• _PASSAGE FOR REVIEW_
········

On Jun 24, 2006, at 1:19 PM, George Bosilca wrote:
> As your cluster have several network devices that are supported by
> Open MPI it is possible that the configure script detected the
> correct path to their libraries. Therefore, they might be included/
> compiled by default in Open MPI. The simplest way to check is to use
> the ompi_info tool. "ompi_info | grep btl" will list all the network
> devices supported by your particular build.
>
> If several devices (called BTL in Open MPI terms) are compiled in,
> only forcing one eth interface for the TCP BTL is not enough. You
> should specify that you want only the TCP BTL to be used, forcing
> Open MPI to unload/ignore all other available BTL. Add "--mca btl
> tcp,self" to your mpirun command and the problem should be solved.

········

• _WHAT THIS EXERCISE ASKS_
#1 List each distinct all-capital abbreviation in the message above about network devices, including its date line, in order of first appearance.
#2 According to the message about network devices, which command lists all the devices supported by a particular Open MPI build?

········

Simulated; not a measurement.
{"formula": "AuRu2O3F6", "space_group": "Cm", "property": "Bader charges", "method": {"name": "r²SCAN, with Bader's analysis of the density", "program": "our DFT code", "known_error": "In our tests on over 100 crystals, our DFT code's and VASP's mean charges of an element differed by 0.01 e in the median, and by about 0.3 e at most, in perchlorates, where our DFT code's match a calculation with all the electrons."}, "notes": ["A Bader charge is not an oxidation state: in a salt it's usually smaller, and in an alloy it also counts how the atoms share the space.", "Our own script averages the atoms' charges, and gives any maximum of the density on a bond between two like atoms of a non-metal or metalloid to those atoms.", "The values leave out spin–orbit coupling.", "The remaining notes are on the crystal's structure and ground state.", "The magnetic orders were compared without spin–orbit coupling, which is strong on Ru, and can change which is lowest.", "r²SCAN can choose the wrong magnetic order, or give one to a crystal that really has none."], "caution": "The crystal's structure or ground state is in some doubt; see the notes after the results.", "structure": {"cell": {"a": 9.005, "b": 5.48, "c": 7.48, "beta": 109.15}, "sites": [["Au", "2a", 0, 0, 0], ["Ru", "2a", 0.3281, 0, 0.6588], ["Ru", "2a", 0.5997, 0, 0.4031], ["O", "2a", 0.4209, 0, 0.473], ["O", "4b", 0.1919, 0.25, 0.5664], ["F", "2a", 0.2821, 0, 0.888], ["F", "2a", 0.7653, 0, 0.303], ["F", "4b", 0.4957, 0.2395, 0.7939], ["F", "4b", 0.4966, 0.2423, 0.205]], "relaxed_in": "r²SCAN", "starting_structure": "a calculated one from the Alexandria database"}, "values": {"mean_charges_e": {"Au": 1.28, "Ru": 2.31, "O": -0.79, "F": -0.59}, "mean_basin_volumes_Å3": {"Au": 22.6, "Ru": 9.8, "O": 13.7, "F": 14.2}}, "ground_state": {"method": "r²SCAN", "program": "our DFT code", "energy_above_hull_meV_per_atom": 56, "magnetic_order": "ferrimagnetic"}, "notes_on_the_results": {"notes": ["The basins leave out 3% of the cell, where the density is under 0.001 electrons per bohr³.", "The remaining notes are on the crystal's structure and ground state.", "The crystal's relaxation began in space group C2/m with 12 atoms in the primitive cell, and didn't keep that symmetry.", "Without a U, the gap in r²SCAN of a compound with moments on an open d shell can be several times too narrow."]}, "run_times": {"this_property": ["Our DFT code, r²SCAN single point with Bader charges (12 atoms, 240 k-points, spin-polarised): 32 s on 16 vCPUs (AMD EPYC)."]}}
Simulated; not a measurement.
{"formula": "HfNiIrSn", "space_group": "F-43m", "property": "Mössbauer parameters", "of": {"nucleus": "119Sn"}, "method": {"name": "r²SCAN", "program": "dft", "known_error": "In our tests its isomer shifts missed 27 measured ones by 0.12 mm/s on average, and its splittings were typically a quarter off, and too large for tin(II)."}, "notes": ["The parameters are for atoms at rest. Velocities are for the γ ray of 23.87 keV.", "The isomer shift is against CaSnO₃ or SnO₂, from the density at the nucleus by a straight line that is fitted to the measured shifts of 27 sites. How well it ranks similar crystals hasn't been tested.", "The values leave out spin–orbit coupling."], "structure": {"cell": {"a": 6.389}, "sites": [["Hf", "4a", 0, 0, 0], ["Ni", "4c", 0.25, 0.25, 0.25], ["Ir", "4d", 0.75, 0.75, 0.75], ["Sn", "4b", 0.5, 0.5, 0.5]], "relaxed_in": "r²SCAN", "starting_structure": "a calculated one from the Alexandria database"}, "values": {"sites": {"Sn": {"isomer_shift_mm_per_s": 1.17, "quadrupole_splitting_mm_per_s": 0}}}, "ground_state": {"method": "r²SCAN", "program": "dft", "energy_above_hull_meV_per_atom": 125, "magnetic_order": "none"}, "notes_on_the_results": {"notes": ["By Löwdin's projections, Sn's valence shell holds 1.29 s and 3.08 p electrons. These counts move charge from anions to cations, so they compare only between sites with like neighbours, and to about 0.03 electron. In a few test crystals an s electron was worth about +3.6 mm/s of shift, and a p electron −0.4."]}, "run_times": {"this_property": ["r²SCAN single point with electric field gradients, 2 runs (4 atoms): 41 s (18×18×18 k-mesh) and 96 s (25×25×25 k-mesh) on 4 vCPUs (Intel Xeon).", "r²SCAN single point (4 atoms, 15×15×15 k-mesh): 24 s on 4 vCPUs (Intel Xeon).", "Together these used 11 vCPU-minutes."]}}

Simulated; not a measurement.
{"formula": "Ti2Mn2CoIrSi2", "space_group": "P-4m2", "property": "magnetic ground state among collinear orders", "method": {"name": "r²SCAN", "program": "dft", "known_error": "On insulators without a U in our tests, it told rightly whether a magnet has a net moment or is an antiferromagnet in 124 of 135, missed measured ordered moments by 0.4 μB on average, and gave an order to 9 of 22 that really have none. Its competing phases and elements may have used any of our builds. Put on one zero, their energies agreed within 0.13 meV per atom in nine of ten, but about one magnetic run in fifty ended in another state."}, "notes": ["The values leave out spin–orbit coupling.", "r²SCAN puts the magnetic metals Cr, Fe and Co too low in energy beside many of their compounds, so one that has been made can seem unstable, most of all where that element is among its competing phases.", "In an intermetallic compound, boride, carbide or silicide of a transition metal, the gap in r²SCAN can be too wide as well as too narrow."], "values": {"magnetic_order": "none", "kind_of_order_is_decided_in_this_method": true, "net_moment_μB_per_formula_unit": 0.0}, "structure": {"cell": {"a": 4.088, "c": 5.794}, "sites": [["Ti", "2g", 0, 0.5, 0.2406], ["Mn", "1a", 0, 0, 0], ["Mn", "1c", 0.5, 0.5, 0.5], ["Co", "1b", 0.5, 0.5, 0], ["Ir", "1d", 0, 0, 0.5], ["Si", "2g", 0, 0.5, 0.7555]], "relaxed_in": "r²SCAN", "starting_structure": "a calculated one from the Open Quantum Materials Database"}, "ground_state": {"method": "r²SCAN", "program": "dft", "energy_above_hull_meV_per_atom": 94}, "notes_on_the_results": {"notes": ["No lower state came from starting with parallel or opposed spins."]}}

········

• _SOLUTIONS TO THE EXERCISE_
#1 PM, MPI, BTL, TCP

#2 ompi_info | grep btl